The vampire also had some interesting traits. He dreamed of ruling the world, for one thing. I've never seen a dwarf with that particular dream before. He also had a bunch of traits like not respecting the law, not getting along well with others, and a few more that seemed very appropriate for someone who makes a living by murdering people in their sleep. I don't know if this is typical for vampires, or if this guy was just a sociopath before he became a vampire. It makes sense that if he has survived for a hundred years as a vampire that his personality would have adapted. Someone should do some ‼SCIENCE‼ by checking a dwarf's traits before and after causing them to become a vampire.
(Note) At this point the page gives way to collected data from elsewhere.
In 11.495 12.323 4.379
O 9.448 12.611 4.441
In 5.299 9.346 4.713
O 1.189 8.155 4.843
In 10.067 8.415 4.814
In 8.209 11.012 4.8
O 0.001 2.942 5.014
In 7.547 6.904 5.147
Zn 8.399 1.11 5.203
O 11.598 10.06 5.231
O 7.545 4.803 5.314
Ga 0.62 1.253 5.439
O 8.103 9.02 5.528
O 3.869 8.017 5.557
Zn 12.617 7.109 5.682
In 9.632 4.549 5.753
O 3.166 12.399 5.764
O 3.074 3.436 5.94
In 5.219 12.533 5.931
In 1.145 4.516 6.011
O 7.311 12.618 5.963
O 12.239 0.162 6.109
O 9.524 6.709 6.191
O 8.526 2.56 6.372
H 3.743 4.009 6.399
O 12.227 5.367 6.369
In 4.636 6.123 6.411
O 5.555 10.457 6.486
O 1.222 10.507 6.586
In 6.404 3.334 6.787
O 2.425 6.192 6.825
In 2.139 8.546 6.794
O 6.353 7.243 6.859
Ga 12.446 10.014 6.878
O 1.613 1.367 7.001
O 5.271 1.393 7.123
Zn 3.45 1.876 7.089
Zn 7.232 9.5 7.234
O 12.89 8.242 7.361
O 8.765 10.691 7.486
In 1.961 12.165 7.495
O 9.925 4.372 7.783
Zn 8.009 12.417 7.846
Zn 11.586 12.957 7.966
O 1.1 4.091 8.202
O 11.57 10.957 8.168
In 11.969 4.511 8.319
In 9.554 6.505 8.343
In 9.213 2.426 8.418
O 3.104 9.085 8.533
O 3.728 12.145 8.543
O 9.678 0.362 8.569
O 10.377 8.377 8.712
Ga 9.978 10.15 8.721
In 4.756 10.364 8.733
O 11.817 2.461 8.831
O 7.089 2.841 8.773
In 2.336 5.758 8.877
O 0.469 12.897 8.921
In 1.068 2.03 9.005
In 6.3 7.191 9.006
O 6.471 9.229 8.982
O 6.496 12.245 9.038
O 4.426 6.258 9.105
O 3.349 2.113 9.169
In 4.978 0.709 9.267
O 7.846 5.849 9.284
In 12.335 8.003 9.547
O 11.252 6.012 9.588
O 1.284 7.217 9.837
O 9.4 2.92 10.474
In 7.415 4.048 10.453
O 0.411 9.812 10.484
O 9.836 10.628 10.48
Zn 9.788 12.554 10.469
In 2.387 8.867 10.582
Zn 3.803 3.204 10.707
O 2.71 4.861 10.723
In 0.139 11.871 10.754
O 4.086 10.145 10.896
Zn 6.825 11.864 10.889
O 0.691 2.497 11.025
In 11.467 2.526 10.97
Ga 4.441 5.956 10.999
O 11.488 0.342 11.174
O 5.378 4.362 11.174
O 6.101 7.216 11.178
O 5.12 0.037 11.369
O 1.973 12.53 11.5
Zn 1.047 4.34 11.696
O 9.113 7.612 11.734
O 12.035 7.705 11.66
O 8.354 12.866 11.736
In 10.686 6.193 11.809
Zn 8.902 9.549 11.777
O 11.979 4.459 11.898
O 3.638 7.396 11.855
O 7.043 10.295 11.95
Zn 8.803 1.767 12.076
O 7.061 2.492 12.132
In 5.39 9.007 12.194
Zn 1.663 1.305 12.289
O 7.995 5.101 12.275
Ga 7.559 6.874 12.285
O 3.293 2.359 12.388
In 3.648 11.777 12.366
In 12.734 9.294 12.687
Zn 5.791 1.14 12.791
O 1.827 8.998 12.906
O 12.52 11.367 12.853

A periodic cell (Ga8HIn40O95Zn24, charge +1), relaxed in HSE06:
168
Lattice="12.9606 0 0 0 12.9606 0 0 0 12.9606" pbc="T T T"
O 10.506 2.189 0.034
In 11.475 0.301 0.372
O 2.035 4.817 0.394
In 2.276 6.963 0.441
Zn 8.05 11.775 0.448
In 6.532 4.04 0.463
O 4.509 10.332 0.647
Zn 11.227 3.889 0.711
O 0.426 0.899 0.839
Ga 3.604 3.529 0.784
O 6.705 7.696 0.836
O 8.969 9.961 0.819
O 4.717 5.053 0.943
O 10.55 5.75 1.064
O 6.481 12.75 1.226
O 5.268 2.454 1.256
O 9.849 12.396 1.346
Zn 0.868 11.798 1.379
O 11.692 9.012 1.555
O 2.766 12.59 1.587
Zn 3.039 9.532 1.759
O 0.693 6.749 1.854
Ga 10.457 10.522 1.876
Zn 11.702 7.056 1.998
O 3.523 7.545 2.082
Zn 1.729 1.298 2.225
O 12.422 3.571 2.163
O 7.294 4.929 2.237
Zn 5.419 11.309 2.224
In 1.065 4.733 2.255
In 5.488 6.479 2.273
In 7.876 8.809 2.34
O 2.647 3.06 2.372
Zn 9.209 5.494 2.49
Zn 9.434 0.789 2.696
O 1.495 10.39 2.652
O 11.981 11.329 2.72
In 5.975 1.23 2.796
O 11.201 1.279 3.349
O 7.931 1.83 3.321
O 6.799 10.402 3.308
O 8.882 7.198 3.384
O 9.518 9.927 3.39
O 4.016 10.24 3.377
In 12.87 9.392 3.505
Ga 11.635 2.991 3.707
Zn 7.206 3.699 3.746
O 6.276 7.787 3.679
In 2.843 11.947 3.727
O 4.985 12.728 3.78
O 1.277 0.477 3.937
In 3.813 3.791 3.94
O 10.202 4.17 3.868
In 2.732 7.089 3.965
O 11.732 7.569 3.961
O 1.884 5.142 4.107
O 4.526 5.711 4.112
O 5.538 2.762 4.263
In 11.468 12.336 4.397
O 9.431 12.61 4.447
In 5.278 9.344 4.691
O 1.191 8.155 4.842
In 10.06 8.431 4.808
In 8.186 11.015 4.758
O 0.011 2.954 5.043
Zn 8.35 1.117 5.199
In 7.555 6.931 5.152
O 11.596 10.053 5.248
O 7.523 4.837 5.29
Ga 0.615 1.261 5.446
O 3.857 8.02 5.537
O 8.116 9.043 5.527
Zn 12.612 7.123 5.681
In 9.561 4.541 5.758
O 3.179 12.38 5.761
O 3.08 3.43 5.928
In 5.223 12.533 5.917
In 1.17 4.522 6.017
O 7.307 12.59 5.958
O 12.247 0.154 6.109
O 9.519 6.71 6.198
O 8.466 2.573 6.38
H 3.754 3.985 6.383
O 12.288 5.389 6.392
In 4.647 6.121 6.371
O 5.539 10.449 6.456
O 1.226 10.503 6.606
O 2.472 6.173 6.822
O 6.344 7.223 6.85
In 2.135 8.544 6.778
In 6.361 3.379 6.851
Ga 12.45 10.013 6.888
O 1.619 1.357 7.006
O 5.266 1.371 7.136
Zn 3.453 1.886 7.099
Zn 7.218 9.53 7.228
O 12.903 8.249 7.367
O 8.756 10.675 7.545
In 1.958 12.172 7.476
O 9.949 4.359 7.759
Zn 8.012 12.412 7.846
Zn 11.588 12.949 7.966
O 1.121 4.091 8.202
O 11.566 10.952 8.171
In 11.988 4.512 8.301
In 9.576 6.495 8.341
In 9.19 2.443 8.414
O 3.087 9.03 8.528
O 9.677 0.391 8.56
O 3.7 12.088 8.553
O 10.395 8.363 8.726
Ga 9.989 10.132 8.742
In 4.714 10.31 8.708
O 11.849 2.483 8.84
O 7.108 2.896 8.788
In 2.352 5.761 8.868
O 0.484 12.893 8.922
In 1.067 2.03 9.004
In 6.301 7.176 8.995
O 6.424 9.207 8.955
O 6.498 12.26 9.042
O 4.44 6.248 9.114
O 3.355 2.079 9.181
In 4.937 0.646 9.26
O 7.866 5.871 9.285
In 12.345 7.986 9.544
O 11.264 5.998 9.576
O 1.282 7.196 9.836
O 9.415 2.926 10.461
In 7.418 4.069 10.469
O 0.425 9.808 10.484
O 9.84 10.623 10.491
Zn 9.796 12.549 10.458
In 2.376 8.836 10.584
Zn 3.801 3.204 10.707
O 2.717 4.861 10.705
In 0.16 11.859 10.745
O 4.068 10.112 10.879
Zn 6.838 11.855 10.882
O 0.689 2.49 11.02
In 11.474 2.534 10.959
Ga 4.441 5.952 10.995
O 11.506 0.333 11.151
O 5.378 4.365 11.185
O 6.107 7.226 11.177
O 5.109 0.023 11.367
O 1.97 12.514 11.526
O 12.029 7.724 11.648
Zn 1.065 4.329 11.692
O 8.364 12.869 11.732
In 10.711 6.204 11.821
O 9.124 7.595 11.77
Zn 8.905 9.539 11.789
O 11.979 4.464 11.895
O 3.64 7.382 11.862
O 7.038 10.275 11.933
Zn 8.817 1.779 12.054
O 7.08 2.505 12.141
In 5.389 9.005 12.173
Zn 1.655 1.297 12.295
O 7.964 5.104 12.28
Ga 7.554 6.876 12.291
In 3.655 11.746 12.319
O 3.262 2.38 12.385
In 12.74 9.296 12.684
Zn 5.825 1.129 12.772
O 12.531 11.36 12.849
O 1.817 8.971 12.899

A periodic cell (Ga8HIn40O95Zn24, charge +1), relaxed in r2SCAN:
168
Lattice="12.9606 0 0 0 12.9606 0 0 0 12.9606" pbc="T T T"
O 10.499 2.179 0.069
In 11.475 0.275 0.349
In 6.538 4.066 0.404
In 2.256 6.922 0.418
Zn 8.015 11.723 0.426
O 1.998 4.779 0.465
Zn 11.241 3.889 0.716
O 4.517 10.293 0.662
O 0.433 0.89 0.832
O 6.687 7.652 0.798
O 8.941 9.914 0.827
Ga 3.629 3.499 0.857
O 4.693 5.053 0.91
O 10.597 5.761 1.087
O 5.304 2.464 1.325
O 9.831 12.348 1.297
O 6.502 12.726 1.251
Zn 0.846 11.794 1.37
O 2.766 12.567 1.522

When it comes to identifying vampires, how hard it is is really only determined by how much you are willing to exploit bugs. The list of former organizations is probably a bug. I'm not sure about the list of relatives, but it probably is (they really should come up with better background stories). As people always point out, it's a single player game, so if you cheat, you're only cheating yourself. Or making the game more enjoyable. Whichever way you prefer to look at it.
Another exploity way is to look at the deity(ies) listed in the relationship screen. A vampire will have a deity who has cursed at least one person to roam the night searching for blood to drink (or something like that, but don't confuse it with the were curses). This alone may or may not be considered an exploit, but if you give the dwarf a nickname like "vampire?" and look at the list of who the deity has cursed and now see one of the cursed dwarves with that nickname, you have definitely found your vampire, and also pretty definitely exploited a bug.